AN ABINITIO MO AND MM STUDY OF HOMOGENEOUS OLEFIN POLYMERIZATION WITH SILYLENE-BRIDGED ZIRCONOCENE CATALYST AND ITS REGIOSELECTIVITY AND STEREOSELECTIVITY

The olefin polymerization reaction by silylene-bridged zirconocene catalysts has been investigated theoretically. With the ab initio molecular orbital (MO) method the structure and energetics of the reactants, the pi-complex, the transition state, and the product for insertion of ethylene into (SiH2Cp2)ZrCH3+ have been determined. The nearly C(s)-symmetric transition state has a low activation barrier (about 6.0 kcal/mol from the pi-complex). The product shows a strong C(beta)-H agostic interaction. Based on the above transition state structure, molecular mechanics (MM) calculations have been carried out to investigate the effects of alkyl substituents on olefins and methyl groups and other substituents on the Cp rings as well as the effects of the alkyl group on Zr, a model polymer chain end.

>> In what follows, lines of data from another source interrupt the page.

Relaxed structures from a DFT study of these cases:
- an O vacancy with added N near the interface of amorphous Al2O3 on bixbyite In2O3(001)
- an O vacancy near the interface of amorphous Al2O3 on bixbyite In2O3(001)

They can include metastable forms and reference structures, such as a clean host or a free molecule. Learned potentials proposed many of the starting structures, and made any amorphous part.

A periodic cell (Al44In48NO137, charge +2, net moment 1 μB), relaxed in r2SCAN:
230
Lattice="10.1571 0 0 0 10.1571 0 0 0 26.5713" pbc="T T T"
O 6.517 4.063 0.101
O 1.986 4.524 0.312
O 3.893 9.487 0.348
In 2.69 7.79 0.966
In 7.889 2.714 1.104
In 0.091 4.977 1.079
In 7.609 7.768 1.142
In 0.218 9.845 1.068
In 5.305 0.586 1.242
In 2.714 2.784 1.253
In 5.35 5.443 1.251
O 9.317 1.257 2.085
O 1.202 6.451 2.141
O 6.317 9.109 2.133
O 4.216 4.04 2.229
O 4.013 6.8 2.342
O 1.723 9.179 2.414
O 3.675 1.339 2.549
O 8.749 4.148 2.473
O 6.796 6.35 2.52
O 9.079 8.672 2.466
O 6.516 1.757 2.613
O 1.379 3.636 2.696
In 7.827 0.133 3.314
In 2.659 5.254 3.306
In 0.479 7.768 3.645
In 9.976 2.682 3.674
In 5.519 7.77 3.66
In 4.924 2.682 3.756
In 2.665 0.161 3.987
In 7.79 5.231 4.047
O 1.343 1.701 4.832
O 6.442 3.686 4.825
O 9.104 6.817 4.804
O 4.003 8.73 4.764
O 8.739 1.273 4.864
O 3.655 4.147 4.902
O 1.729 6.358 4.884
O 6.79 9.202 4.857
O 6.315 6.446 5.233
O 1.246 9.111 5.21
O 4.097 1.342 5.281
O 9.2 4.035 5.258
In 0.144 0.492 6.204
In 2.678 2.712 6.201
In 7.771 2.697 6.211
In 5.213 4.908 6.218
In 0.151 5.593 6.205
In 2.664 7.783 6.204
In 7.747 7.782 6.195
In 5.221 9.966 6.196
O 6.331 1.359 7.181
O 1.259 4.055 7.192
O 4.097 6.447 7.198
O 9.178 9.119 7.182
O 1.706 1.283 7.582
O 9.098 1.72 7.636
O 6.783 4.124 7.554
O 8.721 6.366 7.561
O 6.401 8.743 7.633
O 3.631 9.206 7.558
O 4.009 3.669 7.666
O 1.329 6.831 7.659
In 7.744 0.159 8.379
In 2.678 5.253 8.396
In 0.487 2.7 8.718
In 5.557 2.704 8.735
In 4.847 7.799 8.741
In 9.93 7.788 8.747
In 2.658 0.166 9.092
In 7.749 5.247 9.068
O 9.109 3.665 9.832
O 6.772 1.266 9.939
O 4.009 1.736 9.912
O 6.391 6.827 9.871
O 1.298 8.761 9.932
O 8.693 9.213 9.947
O 1.712 4.13 9.951
O 3.611 6.386 9.965
O 6.353 4.06 10.304
O 9.16 6.446 10.349
O 4.059 9.157 10.343
O 1.232 1.365 10.368
In 7.77 2.687 11.214
In 0.155 4.891 11.216
In 5.214 5.601 11.25
In 5.186 0.546 11.291
In 2.674 2.703 11.282
In 2.657 7.82 11.29
In 7.697 7.786 11.273
In 0.087 9.993 11.29
O 4.11 4.05 12.161
O 6.254 9.142 12.243
O 1.224 6.414 12.323
O 9.152 1.35 12.374
O 8.772 4.096 12.542
O 6.419 1.828 12.655
O 1.389 3.673 12.726
O 6.716 6.35 12.701
O 3.989 6.885 12.684
O 9.043 8.77 12.654
O 3.603 1.333 12.817
O 1.619 9.155 12.782
In 7.645 0.136 13.435
In 2.721 5.286 13.403
In 0.326 7.681 13.733
In 4.889 2.789 13.794
In 10.01 2.753 13.78
In 5.446 7.825 13.849
In 7.891 5.188 14.05
In 2.582 0.143 14.238
O 3.942 4.362 14.814
O 8.891 6.855 14.773
O 6.96 8.963 14.916
O 0.993 1.37 14.995
O 4.108 9.055 14.97
O 6.634 3.729 15.078
O 5.664 1.321 15.243
O 8.495 1.301 15.172
O 9.326 4.054 15.29
O 2.188 6.245 15.302
O 6.267 6.442 15.602
O 0.932 8.55 15.67
Al 7.083 2.142 15.781
Al 7.662 7.635 15.766
Al 9.893 0.699 16.048
Al 4.746 0.099 16.109
O 3.244 1.051 16.296
O 1.625 3.802 16.344
Al 3.083 4.886 16.293
Al 6.05 4.852 16.356
N 9.976 9.022 16.352
Al 0.028 4.643 16.695
Al 1.954 2.099 16.834
Al 1.664 7.091 16.816
O 4.662 4.087 17.145
O 0.087 6.333 17.191
O 7.53 4.882 17.416
O 0.514 1.234 17.544
O 7.226 2.069 17.532
O 7.933 7.802 17.492
O 5.625 9.766 17.55
O 2.849 6.003 17.711
O 1.387 8.327 18.126
Al 9.725 8.048 18.245
O 9.757 3.846 18.302
Al 7.773 6.316 18.445
O 2.452 2.805 18.482
Al 7.985 3.42 18.456
Al 4.181 3.214 18.596
Al 6.444 0.807 18.723
Al 5.726 8.321 18.751
O 4.036 8.007 19.01
O 6.219 6.615 19.169
Al 0.64 0.709 19.28
O 4.925 1.739 19.312
Al 1.078 3.597 19.39
Al 2.487 8.688 19.441
O 9.552 9.567 19.406
Al 3.267 6.174 19.485
O 9.019 6.854 19.575
O 6.871 3.92 19.696
O 4.276 4.557 19.705
O 6.671 9.437 19.715
O 2.328 0.256 19.756
O 7.672 1.47 19.963
O 0.283 2.206 20.201
O 1.853 4.903 20.257
O 2.104 7.311 20.433
Al 5.938 5.366 20.552
Al 8.186 9.844 20.659
Al 3.92 1 20.776
Al 6.529 2.593 20.939
O 4.383 6.333 21.168
Al 8.629 6.781 21.334
O 3.114 2.466 21.513
Al 3.751 4.191 21.468
Al 9.334 2.289 21.647
O 5.549 1.254 21.713
O 7.302 5.712 21.675
Al 1.667 6.138 21.742
O 3.716 9.516 21.747
O 5.491 3.963 21.795
O 7.922 8.383 21.801
O 9.2 0.531 21.969
O 7.809 2.979 22.089
O 10.072 6.095 22.108
Al 4.005 7.735 22.201
O 0.198 3.397 22.575
O 2.553 4.671 22.686
O 1.498 0.98 22.94
Al 1.875 2.855 22.863
O 2.455 7.327 22.928
Al 6.94 4.262 23.09
Al 2.941 0.003 23.21
Al 0.016 0.069 23.396
Al 6.957 8.315 23.352
Al 5.741 1.206 23.471
Al 9.972 4.941 23.495
O 5.229 7.792 23.493
O 0.132 8.569 23.948
O 6.928 10.053 23.96
O 4.119 0.94 24.107
O 6.171 2.759 24.143
O 6.126 5.441 24.142
O 8.417 4.676 24.183
O 7.964 7.386 24.432
O 1.722 3.15 24.635
O 0.9 5.851 24.607
Al 1.782 7.718 24.587
O 2.509 9.371 24.668
O 9.51 1.075 24.757
Al 4.844 6.394 24.901
Al 2.368 4.88 25.214
O 4.145 4.61 25.327
Al 7.48 5.807 25.281
Al 7.942 0.381 25.37
Al 9.453 7.795 25.401
O 3.159 6.832 25.498
Al 0.498 2.254 25.581
Al 5.296 3.28 25.583
Al 3.248 0.491 25.759
O 6.039 6.756 26.291
O 0.888 8.086 26.325
O 8.62 9.175 26.303
O 4.238 2.022 26.43
O 1.607 1.173 26.539
O 6.948 1.211 26.495
O 9.614 3.244 26.542
O 8.804 6.359 26.542

A periodic cell (Al44In48NO137, charge +2, net moment 1 μB), relaxed in r2SCAN:
230
Lattice="10.1571 0 0 0 10.1571 0 0 0 26.5713" pbc="T T T"
O 9.533 3.257 0.03
O 8.796 6.339 0.016
O 6.476 4.06 0.108
O 1.921 4.5 0.272
O 3.847 9.511 0.33
In 2.667 7.813 0.972
In 7.832 2.7 1.139
In 0.061 4.962 1.137
In 7.589 7.772 1.144
In 0.183 9.846 1.056
In 5.268 0.584 1.247
In 2.692 2.794 1.236
In 5.352 5.451 1.294
O 9.301 1.249 2.083
O 1.198 6.462 2.134
O 6.29 9.11 2.134
O 4.186 4.045 2.223
O 3.996 6.813 2.341
O 1.699 9.204 2.404
O 3.643 1.353 2.538
O 8.71 4.132 2.507
O 6.793 6.357 2.539
O 9.061 8.67 2.464
O 6.485 1.748 2.627
O 1.351 3.652 2.683
In 7.812 0.126 3.322
In 2.648 5.26 3.317
In 0.468 7.777 3.649
In 9.964 2.677 3.686
In 5.512 7.773 3.676
In 4.903 2.688 3.763
In 2.654 0.165 3.991
In 7.782 5.232 4.077
O 1.34 1.709 4.832
O 6.432 3.68 4.831
O 9.103 6.816 4.805
O 3.994 8.735 4.761
O 8.735 1.268 4.864
O 3.648 4.149 4.903
O 1.721 6.366 4.881
O 6.785 9.197 4.86
O 6.311 6.445 5.244
O 1.244 9.114 5.207
O 4.093 1.339 5.275
O 9.2 4.032 5.271
In 0.147 0.493 6.213
In 2.681 2.708 6.214
In 7.772 2.691 6.222
In 5.215 4.901 6.232
In 0.156 5.588 6.215
In 2.666 7.783 6.211
In 7.751 7.78 6.206
In 5.222 9.968 6.205
O 6.337 1.355 7.184
O 1.267 4.049 7.199
O 4.099 6.444 7.197
O 9.186 9.114 7.181
O 1.719 1.274 7.581
O 9.111 1.717 7.638
O 6.794 4.121 7.556
O 8.73 6.362 7.556
O 6.411 8.745 7.632
O 3.642 9.202 7.552
O 4.023 3.66 7.669
O 1.338 6.821 7.655
In 7.759 0.152 8.389
In 2.688 5.245 8.406
In 0.507 2.687 8.735
In 4.867 7.791 8.744
In 5.576 2.7 8.751
In 9.945 7.784 8.75
In 2.681 0.161 9.097
In 7.773 5.235 9.073
O 9.133 3.652 9.841
O 6.8 1.261 9.938
O 4.035 1.723 9.918
O 6.417 6.818 9.859
O 1.322 8.757 9.905
O 1.74 4.114 9.96
O 3.637 6.372 9.962
O 8.72 9.207 9.954
O 6.389 4.045 10.307
O 9.185 6.428 10.332
O 4.093 9.151 10.331
O 1.256 1.354 10.373
In 7.811 2.667 11.232
In 0.179 4.884 11.225
In 5.25 5.586 11.245
In 5.223 0.534 11.302
In 2.707 2.68 11.3
In 2.678 7.817 11.273
In 7.734 7.769 11.277
In 0.122 9.971 11.307
O 4.153 4.028 12.163
O 6.285 9.122 12.243
O 1.24 6.425 12.302
O 9.197 1.329 12.41
O 6.465 1.807 12.646
O 8.827 4.066 12.564
O 1.417 3.66 12.726
O 6.766 6.329 12.666
O 4.022 6.883 12.668
O 9.088 8.727 12.668
O 1.689 9.164 12.722
O 3.663 1.319 12.84
In 2.735 5.285 13.343
In 7.68 0.088 13.455
In 10.071 2.721 13.822
In 4.941 2.774 13.825
In 0.408 7.7 13.8
In 5.472 7.791 13.848
In 7.926 5.178 14.038
In 2.642 0.081 14.24
O 3.939 4.425 14.789
O 8.979 6.78 14.839
O 6.969 8.884 14.905
O 1.151 1.438 15.021
O 6.691 3.647 15.02
O 4.164 9.04 15.038
O 8.691 1.036 15.246
O 5.851 1.246 15.192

The regioselectivity in propylene polymerization, that the primary insertion is preferred to the secondary insertion, is reproduced well by the energy difference at the transition state but not by that of the pi-complex. As to the stereoselectivity in isotactic polymerization of propylene by SiH2(CpMen)2ZrR+, the substituents on the Cp rings have been found to determine the conformation of the polymer chain end, and the fixed polymer chain end conformation in turn determines the stereochemistry of olefin insertion at the transition state. The direct steric effect of the Cp methyl groups on the olefin insertion stereochemistry is negligibly small. The same direct control mechanism is operational also in syndiotactic polymerization of propylene and 4-methyl-1-pentene.